Tuesday, October 15, 2024



What if you run a transparent process, then ignore it?

On Friday I blogged a news story about Paul Goldsmith's appointment of terf and genocide supporter Stephen Rainbow as Chief Human Rights Commissioner, and how it appeared that he had ignored the recommendations of the appointments panel to shoulder-tap a preferred and unqualified candidate. The Spinoff was on the story as well, and has done their own piece drawing the same conclusions. And better: they've now confirmed them with a leak:

Update: The Spinoff has viewed documents with fewer redactions that show Rainbow was specifically noted as “not recommended” by the panel following his interview.
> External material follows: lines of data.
Computed values

tetragonal HfTi5Zr2O2 (space group I4/mmm) by AM05 (remark: doubtful: it includes the strain energy of another functional's geometry) -> alloy formation enthalpy from the Pm-3m parent compounds Hf3ZrO and Ti3ZrO 13.01 meV atom⁻¹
PBEsol predicts that the Ag_Cu defect (site 1 of 2) in ZnCu6Pt (P-6m2) (site fraction 1/18) has a DOS within ~0.4 eV of EF of 0.347 states/eV per atom.

PBEsol gives BiSn3In3Cu4Sb (Pm) a DOS within ~0.4 eV of EF of 0.374 states/eV per atom and a Cu4In3Sn3Sb2–Cu4In3Sn3Bi2 mixing energy (R3m endmembers as reference) of -0.500 meV per atom.

optB88-vdW gives IrRu2Sc3 (P4/mmm) a DOS within ~0.4 eV of EF of 0.668 states/eV per atom.

r2SCAN+SOC predicts that BaInO3 (Pm-3m) has a DOS within ~0.4 eV of EF of 0.879 states/eV per atom.

r2SCAN predicts that the neutral v_N defect in GaRuSr2N (P4/mmm) (supercell size: 30 atoms) has a DOS within ~0.4 eV of EF of 0.570 states/eV per atom.

SG4 predicts that the neutral v_Ir defect (site 3 of 3) in GaIr4Y2Ge3 (P-4m2) (supercell size: 30 atoms) has a DOS within ~0.4 eV of EF of 0.482 states/eV per atom.

PBEsol predicts that the Ca_Yb defect (site 1 of 3) in Au3Yb7 (P63mc) (site fraction 1/28) has a DOS within ~0.4 eV of EF of 6.377 states/eV per atom.

WC predicts that the neutral v_Ta defect (site 2 of 2) in InTa4C2P (P-6m2) (supercell size: 32 atoms) has a DOS within ~0.4 eV of EF of 0.343 states/eV per atom.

{"compound": "KRbTe₂", "space_group": "P6̄m2", "method": "r2SCAN", "E_f [eV atom⁻¹]": -1.0}
{"compound": "BiI3-type arsenous iodide", "method": "r2SCAN+D4", "calculated direct band gap [eV]": 2.46}
{"compound": "ScCu₂O₄", "space_group": "I4₁/a", "method": "r2SCAN", "largest site-resolved magnetic moment [μB]": 0.57}
{"compound": "Ga₃Ir₄Ru₂V₃", "space_group": "Imm2", "method": "r2SCAN", "largest site-resolved magnetic moment [μB]": 1.63, "magnetization [T]": 0.00, "abs((N_↑ − N_↓)/(N_↑ + N_↓)) at E_F [%]": 0.0, "ferromagnetic stabilization energy relative to the lowest competing magnetic order [meV per magnetic atom]": -13}
{"compound": "cobalt(II) metavanadate (CoV₂O₆)", "space_group": "I4/mmm", "method": "r2SCAN", "volume [A^3/atom]": 27, "measured": "CoV2O6 (C2): volume 11.12 Å³/atom (diffraction)"}
{"compound": "CuPS", "space_group": "Imm2", "method": "r2SCAN", "bulk modulus B_0 [GPa]": 90}
{"compound": "Re₂YSi₂C", "space_group": "P4/mmm", "method": "r2SCAN", "crystal density [g/cm3]": 9.82, "E_coh per atom [eV atom⁻¹]": 6.42, "density of states at the Fermi level [per eV per atom]": 0.56}
{"compound": "MnAgTe₂", "space_group": "I4̄2d", "method": "PBE", "magnetic moment [μB/atom]": 1.0}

Pacheco was listed as “highly appointable”. Two of the candidates for race relations commissioner (neither of whom were Derby as she was not initially interviewed) were graded as “highly appointable” by the panel.
So, just to make this clear: Goldsmith pretended to follow the Paris Principles by pursuing a transparent and independent selection process, seeking nominations from human rights groups and civil society and appointing a highly-qualified independent panel to assess them. He then took that panel's recommendation, threw it in the bin, and appointed completely unqualified candidates for reasons which have been kept secret (likely because they are embarrassingly inadequate, and possibly unlawful). Obviously, this is not how appointments to quasi-constitutional offices should be made. And again, the next government should respond to this violation of our constitutional norms by sacking the unqualified cronies the moment they take office.